The darkest part behind it all is the simple truth that it works. Our desperate public readily eats from the hand of corporate campaigning with the wanton giddiness of a lovestruck teenage honeymoon. We abidingly ask for more, finding ourselves more and more deeply reliant on the convenience provided for us through cathode ray tubes and worldwide spider webs.

Boardrooms rumble with heady chuckles as executives watch their numbers soar. Money exchanges hands among the elite professionals who have come to expect success from their fancy marketing divisions. An increasingly distant society, with its middle and lower classes, buys into commercialism the only way it knows how - from paycheck to paycheck. Service and quality are no longer the standard way to edify the reputation of a business name. This is done through the sly media outlet of advertising - a strange world where integrity and responsibility equate with coercion and manipulation, and numbers have learned how to count themselves.

[This is a rant of mine regarding the current advertising and marketing situation. Although we are all children of the media, it is my wish that we begin to think more for ourselves, and prevent corporate contrivances from trying to make our decisions.]

Tuesday, July 12, 2005

We lack the life that we create

We've mastered the ability to manipulate our surroundings. In each direction I can maintain to look, I catch the glow of blue-brushing steeples and mountainous mounds of cold steel, forged floors, and brick undergrowth. We are gnomes of unspoken talent, erecting elaborate models whose stature and girth rivals that of anything found in nature.

The small partial remnants of pre-humanity lie cupped between cragged metal peaks, awash with benches, playground swings and garbage cans. Newspaper and bottle caps are deftly swept aside, past the tottering feet of youth and the life they chase in joyous yelps and cries of freedom. How I long for those days. The days where we could spread out on the ground in the magnificent heat of summer, inhaling the sweet smell of grass beneath our faces. We cawed with the birds as we scaled their treetops, and drowned like fish in the warmed pools of chlorinated water. Our bodies were browned and our hearts were filled. A scraped knee was a temporary and ineffective injury - a way to mark my territory with a bloodstain that came straight from the soul. So many of those streets and trails now contain a trace amount of my heritage. From whence I came, I soon shall go.

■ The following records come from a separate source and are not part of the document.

Calculated properties

With r2SCAN, we obtain for Sr$_2$SCl$_2$ in P6$_3$mc, no. 186 a volume per atom of 30.3 Å^3/atom.

With r2SCAN+U, we obtain for Co$_2$As$_2$O$_5$ in C2, no. 5 a net spin moment of 0.00 μ_B/atom.

Calculations on MgLu$_2$Ag$_2$Te$_5$ in R3m, no. 160 with HSE06 yield a computed smallest valence-to-conduction band separation at the same k-point of 2.37 eV.

With an optimally tuned hybrid with spin-orbit coupling, we obtain for PtNa$_2$H$_4$ in I4/mmm, no. 139 a computed E$_{gap}$ of 4.12 eV.

Calculations on Co(NH3)(NH2)Cl in P1 with r2SCAN+rVV10 yield a volume per atom of 9.8 Å^3/atom.

With r2SCAN, we obtain for Mo$_4$W$_4$C$_3$ in P2/m, no. 10 a bulk modulus of 314 GPa.

With r2SCAN, we obtain for Mg3OsH6 in Cm a net spin moment of 0.00 μ_B/atom.

Calculations on Na4CoO4 in P-1 with r2SCAN yield a volume per atom of 13.5 Å^3/atom.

But the heat of summer is no longer magnificent. It is a burden, a death-threat; the sun is the emblem of inconvenience at which I shake my raised fist. He is worthy of nothing more than curses, curses I speak with the pained voice of adulthood, "Take your blaze elsewhere, you are not needed here! I desire moderation, comfort, stability and routine - all you offer is a scathed and burning reminder of what it is to feel, what it is to love and run and jump from rooftops into swimming holes! You represent all that I loathe!" I muster hardly a grimace as I fumble for the door handle that leads into desperate hope. The rush of cold and dank air-conditioned humidity blows back the peak of my slick, crusted hair, craftily configured to attempt to hide the receding lines of age that poison my thoughts. The familiar touch of the black leather chair beckons the sinking contours of my ever-changing form. I slump into the habitual. Monday has come again, and it always feels the same.